On a whim, my parents drove out from Colorado to spend the weekend with me in South Lake Tahoe. I had planned to nero (hike less than 10 miles) into Tahoe on Saturday and nero out on Sunday, but instead I enjoyed a full zero with my parents on Sunday and then neroed out on Monday afternoon. Most town stops induce stress for me because I have more errands than I have time, so relaxing in town always falls behind the necessities, but Tahoe was different. My parents drove me around town to complete my errands, they took me out to eat numerous times, including an all you could eat Brazilian Barbecue restaurant. On Saturday my parents rented a jet ski for a hour, and my mom baked me a homemade chocolate chip cake. Miraculously, my mom found a great hotel even though most places in Tahoe were already booked for the beautiful summer weekend. The weekend was perfect, but then it ended.
On Monday, after eating a large breakfast at the hotel and soaking in the jacuzzi, my parents drove me back to the trail. They hiked around Echo Lake with me before we went our separate ways. The farewell was difficult. I didn't want them to go, and I hoped the weekend would last just a little while longer. I knew after my parents left, the holiday would end, and I would have to face the dusty trail all alone once again.

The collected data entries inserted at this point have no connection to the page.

## intermetallic NiCu2Al2, slab model of the (0001) surface, about 10 Å thick (on the ordered crystal's own axes)
GGA-PBEsol results
lattice parameter a: 2.679 angstrom
average nearest-neighbor distance ⟨dNN⟩: 2.527 angstrom
thickness d from the bottommost to the topmost atom: 8.050 angstrom

## Y2RhZn6 [P-3m1], (11-20) surface, 11.1 Å film
DFT-LDA results
work function φ: 3.76 eV

## Rh2BaGeP (100) [I4mm], 8.0 Å film
DFT-LDA results
average DOS within approximately ±0.2 eV of the Fermi level: 0.504 states/eV per atom

## MgZn2S3 (magnesium zinc sulfide) [Imm2], (010) slab, 11.6 Å film
GGA-PBEsol results
valence band maximum below the vacuum level: 6.43 eV

## intermetallic CrRh2, slab model of the (001) surface, about 11 Å thick, with V for the outermost Cr
HSE results
calculated E_gap: 0.00 eV

## intermetallic Ca3Zn2Ga (10-10) [P-3m1], 13.3 Å film
WC results
work function φ: 2.26 eV

## Hf2RuPdBi2 [I-42d], (010) surface, 4.5 Å film
HSE results
calculated minimum vertical band gap: 0.626 eV

## B6P2AsSb3 [P3m1], neutral B vacancy (next to 3 As and 1 Sb), 48-atom cell
TASK results
remark: doubtful: the moment doesn't fit the electron count, so bands are partly filled on this k-mesh
total magnetic moment per cell: 1.325 μB
largest local spin magnetic moment μ_spin: 0.155 μB

## intermetallic TaNb6Mo2 (100) [C2/m], 9.7 Å film
r²SCAN results
average DOS within approximately ±0.2 eV of the Fermi level: 0.936 states/eV per atom

## TaSn2S4Se2 [C2/m]
r2SCAN+D3(BJ) results
average layer spacing d_avg: 5.981 angstrom

## ordered Hg0.6Zn0.4Te (100) [C2], 20.0 Å film
SevenNet-l3i5 (machine-learned potential) results
E_surf: 0.34 J/m2

## NaCuC2 (sodium copper carbide) [P4/mmm], (110) slab, 7.9 Å film
HISS results
valence band maximum below the vacuum level: 6.31 eV

## intermetallic Ca2Ni (010) [Pnma], 3.9 Å film
HSE12s results
work function φ: 2.90 eV

## intermetallic MnPtNi2 [P4/mmm]
GGA-PBEsol results
average DOS within approximately ±0.4 eV of the Fermi level: 1.108 states/eV per atom
spin polarization near the Fermi level: 20.62 %
largest local spin magnetic moment μ_spin: 3.279 μB

## GaSH [P1], As substituting for S (site 1 of 2), 1 in 8
HSE06+D3(BJ) results
calculated widest band gap in the vicinity of the Fermi level: 1.771 eV
calculated E_LUMO − E_HOMO: 0.590 eV
total magnetic moment per cell: 1 μB
largest local spin magnetic moment μ_spin: 0.265 μB

## Y3Sc2AlN6 (yttrium scandium aluminum nitride) [C2/m], (010) slab, 4.9 Å film
HSE results
valence band maximum below the vacuum level: 2.96 eV

## Cs3GaF6 (cesium gallium fluoride) [R-3], (11-20) slab, 13.4 Å film
DFT-LDA results
conduction band minimum below the vacuum level: 1.80 eV

## Nb3MoN4 (niobium molybdenum nitride) [P-6m2], B_N center (next to 6 Nb), 1 in 16
AM05 results
average DOS within approximately ±0.4 eV of the Fermi level: 0.355 states/eV per atom

## MoIr3 [P63/mmc]
r²SCAN results
lattice parameter a: 5.502 angstrom
cell length c: 4.388 angstrom
lab value: a = 5.487, c = 4.385 Å (MgCd3 type)

## BaMo3Te3 (barium molybdenum telluride) [P6_3/m]
HSE results
elastic tensor component C33: 182.4 GPa
elastic tensor component C44: 38.51 GPa
Poisson's ratio (Voigt–Reuss–Hill average): 0.246
longitudinal sound velocity vl (polycrystalline): 3.548 km s⁻¹
speed of sound (shear waves, polycrystal): 2.060 km s⁻¹
Debye temperature (elastic): 229.4 K

## ordered ZnS0.25Se0.75 [Cm]
Stillinger-Weber (force field) results
V/N: 22.1 A^3/atom

## Ba6ScPbO2 (barium scandium lead oxide) [Fm-3m]
MACE-MPA-0 (machine-learned potential) results
B0: 27 GPa

## intermetallic VPd3 [Pm-3m], Pt_Pd center, 1 in 24
vdW-DF2 results
remark: doubtful
total magnetic moment per cell: 10.23 μB

## Co4Ga3Ge (cobalt gallium germanide) [P4/mmm], (110) slab, 10.0 Å film
r²SCAN results
remark: doubtful
E_surf: 1.35 J/m2

## intermetallic Ag3Al (100) [C2/m], 8.0 Å film
HSE results
remark: doubtful: it includes the strain energy of another functional's geometry
E_surf: 0.99 J/m2

## Y2GeCl2 [R-3m], 2D slab, 2 layers
vdW-DF results
calculated E_gap: 0.23 eV

## Zr3InB [Pm-3m]
GGA-PBEsol results
ΔEf: -0.45 eV per atom

## CrV2WN4 [P-6m2], neutral N vacancy (next to 3 Cr and 3 V), 32-atom cell
r2SCAN+rVV10 results
average DOS within approximately ±0.4 eV of the Fermi level: 0.438 states/eV per atom

## Mg2ZnN2 (magnesium zinc nitride) [I4/mmm], (110) slab, 13.3 Å film
HSE results
calculated E_gap: 1.80 eV

## post-perovskite calcium iridate, Cl_O center (4-fold site), 1 in 18
DFT-LDA results
average DOS within approximately ±0.4 eV of the Fermi level: 0.529 states/eV per atom

## Ca2Ir3PtSi4 [C222], Ga substituting for Si (site 2 of 3), 1 in 12
HSE results
average DOS within approximately ±0.4 eV of the Fermi level: 0.358 states/eV per atom

## MnGeTe3 [R-3], sheet, 2 layers
HSE results
work function φ: 5.34 eV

The first few miles back on trail seemed to weigh me down, and the post-holiday blues set in. The fifty hour holiday seemed to last for only five. I loath when a joyful experience comes to an end whether it's a spontaneous weekend adventure, a beautiful wedding, or a wholesome dinner party. The post-holiday blues speaks to a deep desire that we all want more. We long for the storybook ending which doesn't fade into the Monday morning doldrums.
Part of me wanted to turn around and get into the homeward bound car. I fantasied about riding home in an air conditioned car, and after my arrival I would lounge on the couch for a full week before attempting to figure out what to do with my life. Deep down I knew that wasn't the story I wanted to tell, and so I pushed onward up the dusty trail. For the next few days whenever I came to the crest of the ridge where I could see the dark blue lake beneath me I'd instantly think back to the jet ski ride, the ice cream, the barbecue, and my loving parents.